**PROBLEM**
Pull every line containing "site" from the listing below.

**SOURCE INFORMATION**
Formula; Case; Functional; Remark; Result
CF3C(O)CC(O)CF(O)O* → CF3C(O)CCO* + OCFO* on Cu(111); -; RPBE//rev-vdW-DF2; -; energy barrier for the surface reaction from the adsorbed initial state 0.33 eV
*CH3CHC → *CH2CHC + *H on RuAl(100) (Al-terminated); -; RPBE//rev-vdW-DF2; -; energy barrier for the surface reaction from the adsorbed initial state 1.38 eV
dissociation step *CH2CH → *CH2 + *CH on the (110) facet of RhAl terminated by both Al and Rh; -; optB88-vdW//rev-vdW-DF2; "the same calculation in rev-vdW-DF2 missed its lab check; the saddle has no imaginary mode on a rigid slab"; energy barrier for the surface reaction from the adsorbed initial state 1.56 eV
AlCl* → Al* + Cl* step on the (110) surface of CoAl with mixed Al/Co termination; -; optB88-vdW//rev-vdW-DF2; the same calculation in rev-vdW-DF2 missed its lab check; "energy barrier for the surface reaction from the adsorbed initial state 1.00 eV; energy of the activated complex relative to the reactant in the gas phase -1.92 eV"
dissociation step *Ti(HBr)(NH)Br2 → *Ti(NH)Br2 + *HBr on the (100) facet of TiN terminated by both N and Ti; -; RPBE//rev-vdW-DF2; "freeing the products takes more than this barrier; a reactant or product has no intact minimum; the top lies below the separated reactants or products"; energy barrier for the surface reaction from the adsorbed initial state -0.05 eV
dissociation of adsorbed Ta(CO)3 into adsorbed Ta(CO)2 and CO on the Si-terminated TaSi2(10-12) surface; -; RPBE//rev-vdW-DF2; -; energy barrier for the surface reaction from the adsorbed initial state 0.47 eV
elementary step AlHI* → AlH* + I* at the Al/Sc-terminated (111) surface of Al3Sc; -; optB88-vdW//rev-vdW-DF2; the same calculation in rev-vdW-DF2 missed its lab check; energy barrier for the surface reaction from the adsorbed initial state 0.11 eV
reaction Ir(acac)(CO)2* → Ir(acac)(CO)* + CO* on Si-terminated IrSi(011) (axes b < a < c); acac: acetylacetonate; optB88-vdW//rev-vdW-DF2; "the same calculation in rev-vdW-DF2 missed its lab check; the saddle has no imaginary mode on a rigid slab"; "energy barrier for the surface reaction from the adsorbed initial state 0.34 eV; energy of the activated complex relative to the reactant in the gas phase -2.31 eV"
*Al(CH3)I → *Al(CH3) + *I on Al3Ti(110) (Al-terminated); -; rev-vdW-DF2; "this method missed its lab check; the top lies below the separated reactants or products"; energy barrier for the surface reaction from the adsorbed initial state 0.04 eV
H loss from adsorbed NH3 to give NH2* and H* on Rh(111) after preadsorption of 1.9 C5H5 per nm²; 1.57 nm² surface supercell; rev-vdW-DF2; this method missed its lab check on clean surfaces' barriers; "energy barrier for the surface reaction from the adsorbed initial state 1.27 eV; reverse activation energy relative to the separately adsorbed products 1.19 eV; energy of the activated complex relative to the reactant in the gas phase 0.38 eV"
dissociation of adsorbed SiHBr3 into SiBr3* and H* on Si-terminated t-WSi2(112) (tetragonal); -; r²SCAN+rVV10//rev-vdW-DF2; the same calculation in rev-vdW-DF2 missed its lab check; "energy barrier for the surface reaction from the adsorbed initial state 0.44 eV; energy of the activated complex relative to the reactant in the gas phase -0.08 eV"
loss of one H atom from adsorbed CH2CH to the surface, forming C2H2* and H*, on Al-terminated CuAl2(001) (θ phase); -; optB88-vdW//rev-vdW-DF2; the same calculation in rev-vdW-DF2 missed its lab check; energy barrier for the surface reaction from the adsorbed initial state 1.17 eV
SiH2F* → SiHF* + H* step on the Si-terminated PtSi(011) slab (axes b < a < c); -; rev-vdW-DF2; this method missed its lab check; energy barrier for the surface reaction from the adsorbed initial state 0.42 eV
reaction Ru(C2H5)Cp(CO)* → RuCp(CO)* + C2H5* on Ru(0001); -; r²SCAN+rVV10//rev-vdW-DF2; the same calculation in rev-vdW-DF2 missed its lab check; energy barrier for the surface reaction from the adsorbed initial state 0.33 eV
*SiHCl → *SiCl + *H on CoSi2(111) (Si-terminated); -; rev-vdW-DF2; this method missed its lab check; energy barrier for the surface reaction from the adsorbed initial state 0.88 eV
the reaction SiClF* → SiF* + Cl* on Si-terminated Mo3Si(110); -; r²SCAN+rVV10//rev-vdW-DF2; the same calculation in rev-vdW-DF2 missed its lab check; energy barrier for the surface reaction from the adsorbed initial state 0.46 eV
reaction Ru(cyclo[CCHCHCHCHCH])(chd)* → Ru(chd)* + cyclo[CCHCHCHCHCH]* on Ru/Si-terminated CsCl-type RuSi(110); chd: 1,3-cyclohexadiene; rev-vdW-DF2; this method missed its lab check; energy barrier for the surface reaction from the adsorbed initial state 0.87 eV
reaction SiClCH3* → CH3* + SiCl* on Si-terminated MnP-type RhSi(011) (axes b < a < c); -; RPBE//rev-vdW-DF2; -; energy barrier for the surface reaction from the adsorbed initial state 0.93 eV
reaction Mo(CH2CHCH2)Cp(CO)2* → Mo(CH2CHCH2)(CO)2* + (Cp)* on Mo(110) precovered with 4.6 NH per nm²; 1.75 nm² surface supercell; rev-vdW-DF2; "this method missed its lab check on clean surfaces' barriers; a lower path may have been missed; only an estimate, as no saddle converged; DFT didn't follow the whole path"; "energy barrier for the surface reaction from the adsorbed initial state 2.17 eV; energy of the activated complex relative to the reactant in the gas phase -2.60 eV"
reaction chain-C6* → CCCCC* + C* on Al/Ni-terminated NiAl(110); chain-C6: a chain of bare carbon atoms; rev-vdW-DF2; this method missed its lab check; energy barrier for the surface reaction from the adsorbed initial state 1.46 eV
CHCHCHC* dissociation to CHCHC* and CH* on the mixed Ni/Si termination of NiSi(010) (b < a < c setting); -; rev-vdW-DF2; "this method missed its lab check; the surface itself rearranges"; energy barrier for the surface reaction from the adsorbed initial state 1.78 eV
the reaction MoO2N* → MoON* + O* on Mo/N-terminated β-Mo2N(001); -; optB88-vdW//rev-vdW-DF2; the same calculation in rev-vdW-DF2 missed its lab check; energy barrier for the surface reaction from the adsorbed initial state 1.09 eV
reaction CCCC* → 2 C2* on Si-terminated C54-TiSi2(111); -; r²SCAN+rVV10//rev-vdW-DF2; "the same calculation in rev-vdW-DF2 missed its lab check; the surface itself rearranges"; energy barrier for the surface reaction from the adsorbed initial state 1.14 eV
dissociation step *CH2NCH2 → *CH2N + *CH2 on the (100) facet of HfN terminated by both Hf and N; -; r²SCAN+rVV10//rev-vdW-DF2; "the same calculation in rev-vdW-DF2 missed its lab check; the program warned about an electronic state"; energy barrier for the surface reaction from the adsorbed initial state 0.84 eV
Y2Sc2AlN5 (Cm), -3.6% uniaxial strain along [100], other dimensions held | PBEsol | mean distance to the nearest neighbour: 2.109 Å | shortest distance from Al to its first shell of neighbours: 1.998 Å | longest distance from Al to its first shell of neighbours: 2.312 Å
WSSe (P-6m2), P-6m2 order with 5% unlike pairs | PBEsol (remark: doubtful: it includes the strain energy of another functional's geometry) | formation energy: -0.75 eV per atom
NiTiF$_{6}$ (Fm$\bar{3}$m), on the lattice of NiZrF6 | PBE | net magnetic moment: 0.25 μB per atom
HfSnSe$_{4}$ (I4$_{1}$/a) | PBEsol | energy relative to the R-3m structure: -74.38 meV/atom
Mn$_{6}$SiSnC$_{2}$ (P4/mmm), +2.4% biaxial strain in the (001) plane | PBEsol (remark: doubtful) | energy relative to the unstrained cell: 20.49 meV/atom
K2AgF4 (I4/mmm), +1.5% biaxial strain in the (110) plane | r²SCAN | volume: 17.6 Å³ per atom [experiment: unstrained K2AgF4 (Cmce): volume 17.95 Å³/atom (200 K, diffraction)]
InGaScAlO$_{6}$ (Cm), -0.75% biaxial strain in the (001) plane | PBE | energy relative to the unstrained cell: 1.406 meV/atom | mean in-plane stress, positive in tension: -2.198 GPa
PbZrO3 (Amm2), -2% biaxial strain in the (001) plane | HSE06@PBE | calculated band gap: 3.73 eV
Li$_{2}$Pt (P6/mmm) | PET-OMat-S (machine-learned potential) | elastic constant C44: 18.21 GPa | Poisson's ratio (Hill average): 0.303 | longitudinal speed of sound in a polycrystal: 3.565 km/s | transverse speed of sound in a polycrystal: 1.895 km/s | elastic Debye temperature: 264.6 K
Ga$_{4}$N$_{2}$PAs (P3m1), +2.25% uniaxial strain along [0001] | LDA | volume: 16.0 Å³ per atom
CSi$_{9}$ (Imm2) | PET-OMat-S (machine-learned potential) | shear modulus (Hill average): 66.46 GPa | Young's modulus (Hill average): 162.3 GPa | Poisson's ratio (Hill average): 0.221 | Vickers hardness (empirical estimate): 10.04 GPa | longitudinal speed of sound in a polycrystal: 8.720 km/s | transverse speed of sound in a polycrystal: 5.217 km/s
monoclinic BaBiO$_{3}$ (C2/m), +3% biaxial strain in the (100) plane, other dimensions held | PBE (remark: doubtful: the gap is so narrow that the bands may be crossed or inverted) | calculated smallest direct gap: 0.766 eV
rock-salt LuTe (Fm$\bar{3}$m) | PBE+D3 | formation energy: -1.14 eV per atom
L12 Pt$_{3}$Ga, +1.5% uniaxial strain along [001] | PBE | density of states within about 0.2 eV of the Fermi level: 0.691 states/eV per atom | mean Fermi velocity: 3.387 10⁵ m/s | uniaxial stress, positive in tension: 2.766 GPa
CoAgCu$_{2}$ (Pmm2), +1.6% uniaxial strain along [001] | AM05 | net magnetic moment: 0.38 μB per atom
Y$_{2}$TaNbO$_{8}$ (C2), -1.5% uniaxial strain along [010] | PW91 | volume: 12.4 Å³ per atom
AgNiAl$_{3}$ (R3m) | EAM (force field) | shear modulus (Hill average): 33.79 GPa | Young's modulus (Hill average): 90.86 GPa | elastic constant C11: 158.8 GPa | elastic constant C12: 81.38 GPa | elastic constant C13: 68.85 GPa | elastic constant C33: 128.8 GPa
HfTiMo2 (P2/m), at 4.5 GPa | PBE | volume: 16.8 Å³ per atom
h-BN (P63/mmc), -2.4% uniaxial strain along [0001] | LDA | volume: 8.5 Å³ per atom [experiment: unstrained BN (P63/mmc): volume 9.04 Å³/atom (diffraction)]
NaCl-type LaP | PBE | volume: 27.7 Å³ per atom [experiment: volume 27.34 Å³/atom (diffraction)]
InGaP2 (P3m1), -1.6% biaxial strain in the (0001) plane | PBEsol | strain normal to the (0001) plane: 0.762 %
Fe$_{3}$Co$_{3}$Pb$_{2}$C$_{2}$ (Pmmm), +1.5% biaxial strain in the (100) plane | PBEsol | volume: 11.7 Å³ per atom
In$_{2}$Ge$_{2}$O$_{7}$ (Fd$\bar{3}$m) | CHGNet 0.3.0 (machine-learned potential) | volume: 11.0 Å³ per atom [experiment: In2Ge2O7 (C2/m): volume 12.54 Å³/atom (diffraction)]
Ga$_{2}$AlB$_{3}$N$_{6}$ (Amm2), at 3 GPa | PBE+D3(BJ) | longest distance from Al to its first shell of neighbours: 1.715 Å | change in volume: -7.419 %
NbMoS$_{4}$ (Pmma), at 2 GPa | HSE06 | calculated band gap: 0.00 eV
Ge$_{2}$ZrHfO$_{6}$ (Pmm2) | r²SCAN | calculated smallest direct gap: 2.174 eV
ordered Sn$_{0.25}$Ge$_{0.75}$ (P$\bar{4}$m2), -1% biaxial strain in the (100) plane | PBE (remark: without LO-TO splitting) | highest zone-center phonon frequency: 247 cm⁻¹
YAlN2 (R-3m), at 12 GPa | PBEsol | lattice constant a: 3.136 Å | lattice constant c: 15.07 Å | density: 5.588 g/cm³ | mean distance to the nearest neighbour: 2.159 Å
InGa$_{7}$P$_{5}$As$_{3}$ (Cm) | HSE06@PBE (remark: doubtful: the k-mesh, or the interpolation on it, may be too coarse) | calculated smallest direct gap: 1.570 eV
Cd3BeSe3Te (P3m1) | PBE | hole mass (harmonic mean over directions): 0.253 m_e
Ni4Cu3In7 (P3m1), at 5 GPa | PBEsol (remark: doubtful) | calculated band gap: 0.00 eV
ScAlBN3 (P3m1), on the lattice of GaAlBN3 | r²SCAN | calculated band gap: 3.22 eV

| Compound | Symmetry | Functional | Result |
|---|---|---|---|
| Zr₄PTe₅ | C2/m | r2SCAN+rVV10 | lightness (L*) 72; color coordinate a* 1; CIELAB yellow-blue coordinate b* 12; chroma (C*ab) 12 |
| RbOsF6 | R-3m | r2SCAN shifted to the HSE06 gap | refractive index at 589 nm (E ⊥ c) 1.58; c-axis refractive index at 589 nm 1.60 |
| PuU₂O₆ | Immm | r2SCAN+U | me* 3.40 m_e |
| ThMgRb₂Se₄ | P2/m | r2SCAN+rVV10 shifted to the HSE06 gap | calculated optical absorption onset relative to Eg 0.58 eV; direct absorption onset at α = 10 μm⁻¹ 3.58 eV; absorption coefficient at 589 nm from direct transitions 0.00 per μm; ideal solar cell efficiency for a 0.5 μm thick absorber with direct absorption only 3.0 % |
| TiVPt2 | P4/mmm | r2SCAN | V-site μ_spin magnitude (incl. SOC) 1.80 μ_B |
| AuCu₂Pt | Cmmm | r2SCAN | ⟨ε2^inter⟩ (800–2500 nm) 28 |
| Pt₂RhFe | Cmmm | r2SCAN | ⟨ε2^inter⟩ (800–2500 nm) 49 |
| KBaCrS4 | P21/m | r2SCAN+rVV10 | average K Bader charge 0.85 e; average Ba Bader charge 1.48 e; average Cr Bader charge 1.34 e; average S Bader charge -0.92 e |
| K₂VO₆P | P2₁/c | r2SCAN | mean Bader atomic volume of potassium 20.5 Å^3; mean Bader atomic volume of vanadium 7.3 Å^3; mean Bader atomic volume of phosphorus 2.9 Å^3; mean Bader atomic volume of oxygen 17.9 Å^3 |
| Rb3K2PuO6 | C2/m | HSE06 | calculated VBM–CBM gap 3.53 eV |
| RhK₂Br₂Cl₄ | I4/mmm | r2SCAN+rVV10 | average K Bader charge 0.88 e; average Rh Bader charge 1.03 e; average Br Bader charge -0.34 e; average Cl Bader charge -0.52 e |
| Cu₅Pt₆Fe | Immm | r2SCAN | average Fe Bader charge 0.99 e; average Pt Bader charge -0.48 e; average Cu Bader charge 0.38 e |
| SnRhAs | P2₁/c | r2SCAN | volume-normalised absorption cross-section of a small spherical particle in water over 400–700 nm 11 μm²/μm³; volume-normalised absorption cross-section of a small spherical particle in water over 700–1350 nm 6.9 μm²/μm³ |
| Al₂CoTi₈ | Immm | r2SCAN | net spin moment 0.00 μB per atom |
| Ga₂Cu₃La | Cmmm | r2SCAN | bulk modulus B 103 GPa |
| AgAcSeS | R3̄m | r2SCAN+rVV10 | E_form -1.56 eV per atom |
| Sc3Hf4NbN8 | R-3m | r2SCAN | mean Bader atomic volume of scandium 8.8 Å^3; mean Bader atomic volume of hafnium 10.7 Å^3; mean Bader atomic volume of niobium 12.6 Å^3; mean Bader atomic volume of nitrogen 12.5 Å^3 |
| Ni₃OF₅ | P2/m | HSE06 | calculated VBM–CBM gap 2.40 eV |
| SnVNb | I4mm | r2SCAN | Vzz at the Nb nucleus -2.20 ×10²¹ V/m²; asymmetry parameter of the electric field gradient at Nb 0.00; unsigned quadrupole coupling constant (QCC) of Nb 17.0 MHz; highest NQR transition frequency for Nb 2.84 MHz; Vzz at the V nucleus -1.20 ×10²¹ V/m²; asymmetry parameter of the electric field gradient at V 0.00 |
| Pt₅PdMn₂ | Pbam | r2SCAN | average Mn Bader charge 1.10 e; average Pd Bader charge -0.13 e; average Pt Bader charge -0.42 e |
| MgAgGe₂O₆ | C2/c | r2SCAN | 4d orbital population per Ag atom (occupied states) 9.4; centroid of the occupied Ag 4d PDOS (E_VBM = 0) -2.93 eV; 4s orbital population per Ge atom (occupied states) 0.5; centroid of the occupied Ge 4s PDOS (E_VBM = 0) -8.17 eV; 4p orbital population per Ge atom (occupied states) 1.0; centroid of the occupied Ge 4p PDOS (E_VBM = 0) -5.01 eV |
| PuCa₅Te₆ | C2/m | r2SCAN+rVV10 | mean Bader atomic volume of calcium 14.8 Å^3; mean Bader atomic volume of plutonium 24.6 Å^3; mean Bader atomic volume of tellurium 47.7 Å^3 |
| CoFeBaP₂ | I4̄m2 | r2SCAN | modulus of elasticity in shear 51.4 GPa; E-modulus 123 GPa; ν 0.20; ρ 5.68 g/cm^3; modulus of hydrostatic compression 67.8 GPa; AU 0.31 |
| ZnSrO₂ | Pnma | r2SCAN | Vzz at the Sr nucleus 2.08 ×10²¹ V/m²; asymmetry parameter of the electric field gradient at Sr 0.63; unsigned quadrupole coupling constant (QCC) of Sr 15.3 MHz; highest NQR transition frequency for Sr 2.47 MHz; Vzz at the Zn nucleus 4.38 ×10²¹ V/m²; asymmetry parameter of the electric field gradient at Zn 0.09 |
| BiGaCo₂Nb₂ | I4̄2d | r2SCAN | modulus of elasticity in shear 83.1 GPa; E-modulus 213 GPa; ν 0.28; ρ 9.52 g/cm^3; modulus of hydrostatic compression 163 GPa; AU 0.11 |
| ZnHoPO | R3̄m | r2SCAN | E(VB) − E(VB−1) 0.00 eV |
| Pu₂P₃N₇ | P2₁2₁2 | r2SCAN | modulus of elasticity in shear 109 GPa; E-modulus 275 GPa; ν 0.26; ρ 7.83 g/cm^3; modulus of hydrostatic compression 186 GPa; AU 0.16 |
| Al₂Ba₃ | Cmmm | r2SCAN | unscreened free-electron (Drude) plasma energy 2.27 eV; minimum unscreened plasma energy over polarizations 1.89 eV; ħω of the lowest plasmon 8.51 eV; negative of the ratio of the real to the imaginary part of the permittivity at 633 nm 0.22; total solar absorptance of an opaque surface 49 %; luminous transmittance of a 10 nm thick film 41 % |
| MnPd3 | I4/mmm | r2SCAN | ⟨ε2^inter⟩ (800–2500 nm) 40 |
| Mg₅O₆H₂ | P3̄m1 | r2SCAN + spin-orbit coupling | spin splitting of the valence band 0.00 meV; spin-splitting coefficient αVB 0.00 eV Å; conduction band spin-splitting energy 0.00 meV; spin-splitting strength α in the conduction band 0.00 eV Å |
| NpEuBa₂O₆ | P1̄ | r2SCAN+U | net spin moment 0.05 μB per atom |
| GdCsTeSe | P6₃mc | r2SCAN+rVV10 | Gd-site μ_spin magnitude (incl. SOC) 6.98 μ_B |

**TASK SOLUTION**
| TiVPt2 | P4/mmm | r2SCAN | V-site μ_spin magnitude (incl. SOC) 1.80 μ_B |
| GdCsTeSe | P6₃mc | r2SCAN+rVV10 | Gd-site μ_spin magnitude (incl. SOC) 6.98 μ_B |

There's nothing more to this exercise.